Compared with cars made in the Western world, it is more profitable for garages to create car accidents for Japanese cars, as the components of Japanese cars are always much more expensive than those of the European and American cars, Hu said.

Industry built on fraud

This rampant insurance fraud has created a complete industry chain involving car owners, garages, intermediaries and insurance company assessors.

Intermediaries introduce the car owners to other garages if the first garage refuses to comply in insurance fraud.

"The competition is fierce. If you refuse to help car owners cover repair fees by defrauding insurers, the intermediary will introduce them to other garages, which would be a loss for us," the suspect surnamed Zhang in Changzhou told the Legal Daily.

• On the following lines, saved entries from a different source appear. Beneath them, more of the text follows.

Each defect's formation energy at the chemical potentials that the rival phases calculated here fix. V is a vacancy. A subscript i marks an interstitial. A pair of elements is an atom of the first on a site of the second.

### Disorder that keeps the composition

A set of defects that keeps the composition has an energy that depends on no chemical potential. Its members are far apart. In its error bar their changes with k add with their signs.

| Set | Defects | Their E_f against the pure elements (eV) | Sum (eV) | For each defect (eV) |
|---|---|---|---|---|
| Li–Cr exchange | Li-on-Cr antisite, Cr-on-Li antisite | (0.54) + (−0.08) | 0.46 ± 0.01 | 0.23 |
| As–Br exchange | As-on-Br antisite, Br-on-As antisite | (2.18) + (−1.59) | 0.59 ± 0.02 | 0.29 |
| Li Frenkel pair | Li vacancy, Li interstitial | (2.90) + (−2.11) | 0.79 ± 0.01 | 0.39 |
| As Frenkel pair | As vacancy, As interstitial | (1.28) + (0.20) | 1.49 ± 0.09 | 0.74 |
| Cr Frenkel pair | Cr vacancy, Cr interstitial | (2.62) + (−1.07) | 1.55 ± 0.04 | 0.77 |
| Br Frenkel pair | Br vacancy, Br interstitial | (2.02) + (−0.40) | 1.62 ± 0.01 | 0.81 |
| Schottky set | As vacancy, 5 × Br vacancy, 2 × Cr vacancy, 2 × Li vacancy | (1.28) + 5 × (2.02) + 2 × (2.62) + 2 × (2.90), with 10 atoms returned to the crystal at −1.422 each | 8.17 ± 0.02 | 0.82 |
| Cr–As exchange | Cr-on-As antisite, As-on-Cr antisite | (0.24) + (2.14) | 2.38 ± 0.08 | 1.19 |

### Limits

The supercell has 120 atoms, and no larger one was tried. Each kind was calculated on one site, from one start, except for the few that were started again, where the lowest formation energy counts. Clusters and impurities are left out, so the cheapest defect is only that among defects of single atoms. The crystal has covalent As–As bonds, so a defect of a whole bonded group, which wasn't tried, could be cheaper. Of the 14 states that count, 1 hadn't finished relaxing. The error bars cover the k-points, and the unfinished relaxation, and leave out the cell's size, the functional and any lower minimum that no start found. The filling of the shells with U wasn't controlled, so part of an energy's change with k may be a change of filling. Spin–orbit coupling is left out. The balance between an ion's charges, and so the levels and chemical potentials, depends on U. The ions' moments start parallel. A Hubbard term is added, with U − J = 2.1 eV on the d shell of Cr (fitted so that the shell has HSE06's moment in polymorph S634), in the crystal and in every phase that holds that element. The study of this polymorph's magnetism, in our DFT code with its own U and with the cell relaxed again, finds a gap, so real defects may be charged, which these runs leave out.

Some garages routinely bribe those who assess losses and ask them to set a much higher compensation payout than the actual repair costs.

"As a rule, we pay 30 percent of the insurance payout as a commission for insurance company assessors," Hu said.

Aside from the practical costs of the car and the commission for assessors, the rest of the money goes to the garage.

Although authorities have reinforced their supervision of insurance fraud in recent years, there are still many fraud cases being reported.

At least 70 cases of insurance fraud that deceived insurers out of over 100 million yuan were reported in Jiangsu from 2008 to 2011, the Legal Daily reported.

According to the law, anyone who commits insurance fraud should be fined, and minimum prison terms begin from five years, with no upper ceiling in serious cases.

"Cracking down on auto insurance fraud has acted as a deterrent," Han from the Changzhou police station said.

Many car owners called insurance companies and dropped claims after the case was exposed, Han said.

"To prevent auto insurance fraud, the insurers should dispatch staff members to make assessments on insurance losses at the scene of the accident quickly, and complete the insurance claim procedure on the spot," Zhang Qingfeng, a senior manager from a Beijing insurance company, told the Global Times.